On February 3rd, 2012, the Court of Appeal reversed a decision of the Commission des relations du travail (C.R.T.) and accepted the complaint for dismissal not made for good and sufficient cause, filed by Patrick Jean (the Employee), against his previous employer, Omegachem inc. (the Employer).

In this case, the Employer, a company in the field of organic chemistry hired in 2002, for a fixed period of one year, the Employee, a chemist living in France, for the position of Chief of production and processes.

The letter of employment which was sent by the Employer to the Employee provided that at the time of his arrival, the Employee was to sign a confidentiality and non-competition agreement, mandatory for all the personnel. However, upon his arrival, the Employee only signed a confidentiality agreement and the Employer did not submit any non-competition agreement.

The Employee continued working for the Employer until the expiration of the one year term and it was only in 2005, three years later, that the Employer asked the Employee to sign the non-competition agreement. The Employee consulted with a lawyer and asked to negotiate this agreement and to obtain in exchange a termination pay equivalent to the salary which would be paid to him during the non-competition term.

In 2006, the Employer came back with a new draft of the non-competition agreement. The Employee refused it and in light of the refusal, the Employer dismissed the Employee on April 27, 2007. The Employee filed a complaint for dismissal not made for good and sufficient cause which was rejected by the C.R.T. on the grounds that by refusing to sign the non-competition agreement, the Employee violated an essential term of his contract of employment, which constitutes a good and sufficient cause of dismissal. In judicial review, the Superior Court shared this opinion.

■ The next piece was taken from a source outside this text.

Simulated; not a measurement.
{"formula": "Rb2VBr4Cl2", "space_group": "I4/mmm", "property": "magnetic ground state among collinear orders", "method": {"name": "r²SCAN+U+rVV10 (U = 1 eV on V)", "program": "dft", "known_error": "On oxides and halides with a U in our tests, it told rightly whether a magnet has a net moment or is an antiferromagnet in 158 of 184, missed measured ordered moments by 0.3 μB on average, and gave an order to 10 of 11 that really have none. Its competing phases and elements may have used any of our builds. Put on one zero, their energies agreed within 0.13 meV per atom in nine of ten, but about one magnetic run in fifty ended in another state."}, "notes": ["The moments are spins alone, and a site's is that within a sphere whose radius is about 0.4 of its atom's shortest bond.", "In our tests on five chlorides and bromides, the gap in r²SCAN with a U was up to 1.5 eV too narrow.", "A U can give moments to a compound with one d electron that really has none, as it does the metal SrVO₃, and VO₂, whose ions really pair."], "caution": "Some of these results are doubtful; see the notes after them.", "values": {"magnetic_order": "antiferromagnetic", "kind_of_order_is_decided_in_this_method": true, "net_moment_μB_per_formula_unit": 0.0, "site_moments_μB": {"V": [0.97, -0.97], "Cl": [0.04, -0.04]}, "list_of_orders": [{"order": "the ground state's order (spins opposed in half of the V–V pairs at 7.11 Å and all at 7.43 Å)", "energy_meV_per_magnetic_atom": -1.1}, {"order": "spins opposed in half of the V–V pairs at 7.11 Å and half at 7.43 Å", "energy_meV_per_magnetic_atom": -0.5}, {"order": "spins opposed in all of the V–V pairs at 7.11 Å and none at 7.43 Å", "energy_meV_per_magnetic_atom": 0.0}, {"order": "parallel spins", "energy_meV_per_magnetic_atom": 0}]}, "structure": {"cell": {"a": 7.432, "c": 9.572}, "sites": [["Rb", "4d", 0, 0.5, 0.25], ["V", "2a", 0, 0, 0], ["Br", "8h", 0.2396, 0.2396, 0], ["Cl", "4e", 0, 0, 0.2359]], "relaxed_in": "r²SCAN+U+rVV10 (U = 1 eV on V)", "starting_structure": "a calculated one, made by putting other elements into a structure from the Materials Project or the Crystallography Open Database and relaxing it with the learned potential PET-OMat"}, "ground_state": {"method": "r²SCAN+U+rVV10", "program": "dft", "energy_above_hull_meV_per_atom": 8}, "notes_on_the_results": {"notes": ["By their coarse meshes of k-points, the list's energies can be several meV off.", "Spins are opposed in half of the V–V pairs at 7.11 Å and in all at 7.43 Å. The spins form alternating (110) layers, 5.3 Å apart. With its spins parallel, the net moment is 1.00 μB per formula unit, which counts the spin outside the spheres too. The spins lie 7.1 Å or more apart and hardly couple, so they would be paramagnetic at all but the lowest temperatures.", "This is the lowest state found from eight collinear starts. The list's distances and energies, per V, are from rougher runs with fewer k-points, on the structure relaxed from parallel spins. With the full k-points, and relaxed only where that promised a gain, this state lies 1.0 meV per V below parallel spins. Relaxing this order promised next to no gain, so its structure is the one to which the parallel start relaxed. The list leaves out the state without moments, which lies at +819.", "The electrons with a U may settle in several states, and this is the lowest that a search found in this cell."]}}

Taking the opposite view, the Court of Appeal reversed the decision of the C.R.T. for the following reasons :

  • A non-competition agreement was not presented to the Employee upon his arrival, as provided in the letter of employment;
  • The working conditions of the Employee pursuant to the letter of employment were subsequently modified and a new agreement was reached between the parties, which is silent in regards to the non-competition agreement.
  • The agreement mentioned in the letter of employment could not constitute a valid obligation because on the one hand, a non-competition clause must be stipulated in writing and in express terms (2089 par. 1 C.c.Q.) and on the other hand, the debtor's obligation must be determinate or determinable (1373 C.c.Q.);
  • The non-competition clause in itself is problematic in terms of its legality with regards to the criteria mentioned in section 2089 par. 2 C.c.Q.